_REQUIRED ACTION_
According to the text on quality management, which three processes are part of the Quality Management process?

_DOCUMENT TEXT_
+ + + + +

Quality Management

Rework and defects are a direct outcome of lack of attention to quality. The higher the rework, more time and money being wasted and busting the cost and schedule baseline.

Lack of attention to quality needlessly add considerable risk to the project which results in tremendous amount of rework and added expense.

It is important to know at the onset of the project what acceptable quality is and how it will be measured on the project. This process of performing Quality Management process helps avoid many issues at a later stage of the project.

DEFINITION OF QUALITY
The degree to which the project fulfills the requirements is defined as Quality.
A project cannot achieve quality if all of the stated and unstated requirements are defined in the project scope statement.

DEFINITION OF QUALITY MANAGEMENT
The process of creating and following policies and procedures to ensure that a project meets the defined needs it was intended to meet from the customer’s perspective is termed as Quality Management. Quality Management process ensures no deviations occur from project requirements. Plan Quality, Perform Quality Assurance and Perform Quality Control are a part of Quality Management process.

QUALITY THEORISTS
A few important quality theorists include:
  • Philip Crosby: Phil Crosby propagated that quality is “conformance to requirements”. The concepts of cost of poor quality, prevention over inspection and “zero defects” were also popularized by him.
  • Joseph Juran: Joseph Juran defined quality as “fitness for use” and advocated involvement of top management to address quality issues. The 80/20 principle developed by Vilfredo Pareto was propagated by Joseph Juran.

+ + + + +

_COLLECTED MATERIAL_
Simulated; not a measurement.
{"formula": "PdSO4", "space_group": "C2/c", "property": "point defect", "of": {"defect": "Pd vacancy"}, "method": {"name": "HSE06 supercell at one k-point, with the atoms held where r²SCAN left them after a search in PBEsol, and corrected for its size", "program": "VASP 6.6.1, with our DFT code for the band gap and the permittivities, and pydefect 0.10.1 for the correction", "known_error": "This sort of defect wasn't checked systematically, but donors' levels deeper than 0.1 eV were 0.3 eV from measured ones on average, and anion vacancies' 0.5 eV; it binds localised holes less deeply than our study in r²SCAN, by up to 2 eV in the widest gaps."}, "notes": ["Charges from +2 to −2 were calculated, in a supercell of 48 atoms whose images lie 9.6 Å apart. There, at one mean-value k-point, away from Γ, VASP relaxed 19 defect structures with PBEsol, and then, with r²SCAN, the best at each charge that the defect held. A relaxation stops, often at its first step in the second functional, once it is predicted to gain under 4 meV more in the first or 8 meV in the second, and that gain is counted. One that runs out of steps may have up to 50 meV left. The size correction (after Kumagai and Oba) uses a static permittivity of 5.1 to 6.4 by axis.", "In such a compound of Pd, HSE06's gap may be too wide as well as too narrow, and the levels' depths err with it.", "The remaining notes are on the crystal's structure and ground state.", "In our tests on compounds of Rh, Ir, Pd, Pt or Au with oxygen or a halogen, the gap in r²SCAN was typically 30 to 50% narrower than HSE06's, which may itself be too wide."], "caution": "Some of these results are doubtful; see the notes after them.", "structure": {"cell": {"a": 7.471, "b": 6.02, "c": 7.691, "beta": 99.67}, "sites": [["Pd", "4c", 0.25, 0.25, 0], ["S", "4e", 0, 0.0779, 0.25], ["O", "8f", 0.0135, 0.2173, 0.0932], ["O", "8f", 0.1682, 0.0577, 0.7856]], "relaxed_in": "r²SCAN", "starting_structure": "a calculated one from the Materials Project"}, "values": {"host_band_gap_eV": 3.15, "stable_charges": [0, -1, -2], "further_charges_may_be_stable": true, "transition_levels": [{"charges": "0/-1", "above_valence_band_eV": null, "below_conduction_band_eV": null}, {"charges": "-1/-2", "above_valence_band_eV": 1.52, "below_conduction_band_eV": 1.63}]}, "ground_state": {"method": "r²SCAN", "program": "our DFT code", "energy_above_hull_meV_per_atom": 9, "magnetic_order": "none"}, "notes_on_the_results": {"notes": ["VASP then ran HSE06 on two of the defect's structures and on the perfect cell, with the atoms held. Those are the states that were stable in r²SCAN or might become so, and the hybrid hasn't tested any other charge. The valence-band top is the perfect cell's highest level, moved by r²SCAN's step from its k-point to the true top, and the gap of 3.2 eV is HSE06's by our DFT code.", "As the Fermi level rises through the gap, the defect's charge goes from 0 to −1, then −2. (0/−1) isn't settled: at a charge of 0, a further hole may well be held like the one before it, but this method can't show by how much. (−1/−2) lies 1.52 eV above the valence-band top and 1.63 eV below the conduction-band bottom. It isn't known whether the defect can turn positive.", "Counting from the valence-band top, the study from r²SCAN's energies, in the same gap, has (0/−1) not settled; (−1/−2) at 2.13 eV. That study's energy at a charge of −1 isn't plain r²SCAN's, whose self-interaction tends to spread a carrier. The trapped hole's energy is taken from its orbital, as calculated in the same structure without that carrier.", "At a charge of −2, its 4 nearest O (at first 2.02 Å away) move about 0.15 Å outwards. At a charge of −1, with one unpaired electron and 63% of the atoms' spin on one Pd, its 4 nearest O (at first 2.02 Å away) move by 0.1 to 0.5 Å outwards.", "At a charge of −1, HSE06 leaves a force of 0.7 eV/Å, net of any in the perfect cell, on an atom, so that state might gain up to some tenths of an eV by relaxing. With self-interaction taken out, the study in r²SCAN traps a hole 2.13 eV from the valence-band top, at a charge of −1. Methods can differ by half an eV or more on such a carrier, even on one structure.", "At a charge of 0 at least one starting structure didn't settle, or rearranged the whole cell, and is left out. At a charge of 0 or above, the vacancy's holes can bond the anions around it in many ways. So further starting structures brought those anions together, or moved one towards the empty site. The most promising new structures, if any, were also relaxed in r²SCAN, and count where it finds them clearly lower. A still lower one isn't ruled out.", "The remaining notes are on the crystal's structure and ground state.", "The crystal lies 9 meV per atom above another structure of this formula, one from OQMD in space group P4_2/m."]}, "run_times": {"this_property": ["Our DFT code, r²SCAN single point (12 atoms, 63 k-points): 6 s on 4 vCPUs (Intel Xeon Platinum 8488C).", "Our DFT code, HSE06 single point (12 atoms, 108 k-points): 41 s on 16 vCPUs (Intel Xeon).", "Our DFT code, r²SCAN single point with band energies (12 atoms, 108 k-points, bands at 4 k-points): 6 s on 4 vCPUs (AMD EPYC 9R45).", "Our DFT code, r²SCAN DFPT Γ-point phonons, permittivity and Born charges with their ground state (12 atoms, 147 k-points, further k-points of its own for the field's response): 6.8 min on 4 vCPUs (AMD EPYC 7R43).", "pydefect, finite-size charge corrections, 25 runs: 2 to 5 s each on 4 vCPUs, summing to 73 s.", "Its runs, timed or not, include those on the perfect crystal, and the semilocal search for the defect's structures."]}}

+ + + + +

_RESPONSE AREA_
Plan Quality, Perform Quality Assurance and Perform Quality Control.